Data Science in the Post Hadoop Era

Adi Hirschtein | June 18, 2019

With all the turmoil and uncertainty surrounding large Hadoop distributors in the past few weeks, many wonder what’s happening to the data framework we’ve all been working on for years?

Hadoop was formed a decade ago, out of the need to make sense of piles of unstructured weblogs in an age of expensive and non-scalable databases, data warehouses and storage systems. Since then Hadoop has evolved and tried to take on new challenges, adding orchestration (YARN) and endless Apache projects. But times have changed, and businesses are discovering simpler solutions to facilitate their more sophisticated machine learning applications. These applications are real-time and use data in motion, requirements that Hadoop was never designed to handle.

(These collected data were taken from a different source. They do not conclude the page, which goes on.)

First-principles data

When alpha-NbPd3 is calculated with AM05, the DOS within ~0.4 eV of EF is 0.495 states/eV per atom.

When Chevrel-phase YMo6Se8 is calculated with HSE06, the DOS within ~0.4 eV of EF is 0.271 states/eV per atom.

We ran HSE06 on CaCoSi [P4/nmm] and found that its DOS within ~0.4 eV of EF is 0.370 states/eV per atom.

We ran r²SCAN on V_Pt⁰ in PtNiAgAl3 [P3m1] (simulation box of 24 atoms) and found that its DOS within ~0.4 eV of EF is 0.348 states/eV per atom.

When VMoIr10 [Imm2] is calculated with PBEsol, the DOS within ~0.4 eV of EF is 0.834 states/eV per atom and the formation energy referenced to the P-62m phases of MoIr5 and VIr5 is 0.066 meV per atom.

We ran HSE03 on NbVP [P31m] and found that its DOS within ~0.4 eV of EF is 0.507 states/eV per atom.

We ran PBEsol on C_i⁰ in IrIn8O8 [I4/mmm] (simulation box of 34 atoms) and found that its DOS within ~0.4 eV of EF is 0.016 states/eV per atom, its total spin moment ms of the cell is 0.000 μ_B and its highest spin magnetic moment among all atomic sites is 0.000 μ_B.

We ran LDA on Ta4Nb4Co [I4/mmm] and found that its DOS within ~0.4 eV of EF is 1.039 states/eV per atom.

We ran HSE06 on SrMg4Zn [Pmma] and found that its DOS within ~0.4 eV of EF is 0.405 states/eV per atom.

We ran HSE06 on Ag2GaAl4 [R-3m] and found that its DOS within ~0.4 eV of EF is 0.276 states/eV per atom.

We ran PBEsol on a neutral W-on-Co antisite (next to 2 Co, 6 Rh, 2 Ti and 2 W) in TiWRh3Co3 [P-4m2] (32-atom cell) and found that its DOS within ~0.4 eV of EF is 0.828 states/eV per atom.

We ran r²SCAN+SOC on V_Ti⁰ in Ti6PdBi [Pm-3] (simulation box of 32 atoms) and found that its DOS within ~0.4 eV of EF is 1.137 states/eV per atom.

We ran PBEsol on Y_Hf (12-fold site) in Hf4ZrRh [P4/mmm] (doped with 12.5% yttrium) and found that its DOS within ~0.4 eV of EF is 1.108 states/eV per atom.

We ran r²SCAN-L on Pt2Al3 [P-3m1] and found that its DOS within ~0.4 eV of EF is 0.191 states/eV per atom.

We ran optPBE-vdW on Mn substituting for Ru in TaRuCu [I4mm] (1 in 9) and found that its DOS within ~0.4 eV of EF is 0.489 states/eV per atom.

When W_V in corundum-type vanadium sesquioxide (1/16 substitution) is calculated with r²SCAN (remark: doubtful), the DOS within ~0.4 eV of EF is 0.447 states/eV per atom and the highest spin magnetic moment among all atomic sites is 1.613 μ_B.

| compound | symmetry | system | measured | theory | volume [Å3/atom] |
|---|---|---|---|---|---|
| GeSi4 | R3m, No. 160 | +1% uniaxial strain along [0001] | - | Tersoff (force field) | 20.6 |
| A15 Mo3Ir | - | - | - | r²SCAN | 15.4 |
| In2AsN | P-4m2, No. 115 | -2% biaxial strain in the (001) plane | - | r2SCAN+rVV10 | 20.9 |
| W2MoSi6 | C222, No. 21 | -1.5% uniaxial strain along [001] | - | MACE-MPA-0 (machine-learned potential) | 13.3 |
| lanthanum tantalate | P-4m2, No. 115 | - | LaTaO4 (Cmc21): volume = 13.72 Å³/atom (diffraction) | DFT-LDA | 12.0 |
| TaNbO4 | Pmmm | +1% uniaxial strain along [010] | - | PET-OMat-S (machine-learned potential) | 12.2 |
| bcc Fe | Im-3m | - | volume = 11.84 Å³/atom (diffraction) | GGA-PBEsol | 10.8 |
| NbPF | P-6m2, No. 187 | - | - | DFT-LDA | 15.2 |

Computed values

According to DFT (r2SCAN), the recoil ejection of SiF3 from the surface of initially clean asymmetric-dimer Si(100)-p(2×2) with F added to a coverage of 16.9 × 10¹⁴ atoms/cm² (1.18 nm² cell, 0 K, initial velocity along the outward normal given to the whole SiF$_{3}$ unit, which is anchored by 1 Si-Si bond and whose Si sits 0.67 Å below the top atom) (remark: on a coarse k-mesh that may miss the band edges) has a calculated band gap of the slab (before the kick) of 1.84 eV.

The Modern Data Science Toolkit

Today’s data scientists write code in Python using Jupyter notebook or PyCharm and work with modern machine learning frameworks like TensorFlowPyTorch and Scikit Learn. All of these tools are now offered by open-source applications outside of the Hadoop ecosystem running over Kubernetes.

Kubernetes is Everywhere

The popularity of Kubernetes is exploding. IBM acquired RedHat for its commercial Kubernetes version (OpenShift) and VMware purchased Heptio, a company founded by Kubernetes originators. This is a clear indication that more and more companies are betting on Kubernetes as their multi-cloud clustering and orchestration technology. While some still think it makes sense to manage big data as a technology silo on Hadoop, early adopters are realizing that they can run their big data stack (SparkPrestoKafka, etc.) on Kubernetes in a much simpler manner. Furthermore, they can run all of the modern post-Hadoop AI tools on the same cluster. Another Kubernetes advantage is its portability, enabling users to build clusters which span multiple clouds or are distributed across locations. Portability also facilitates the development or testing of microservices in the cloud and deployment in one or many edge locations automatically.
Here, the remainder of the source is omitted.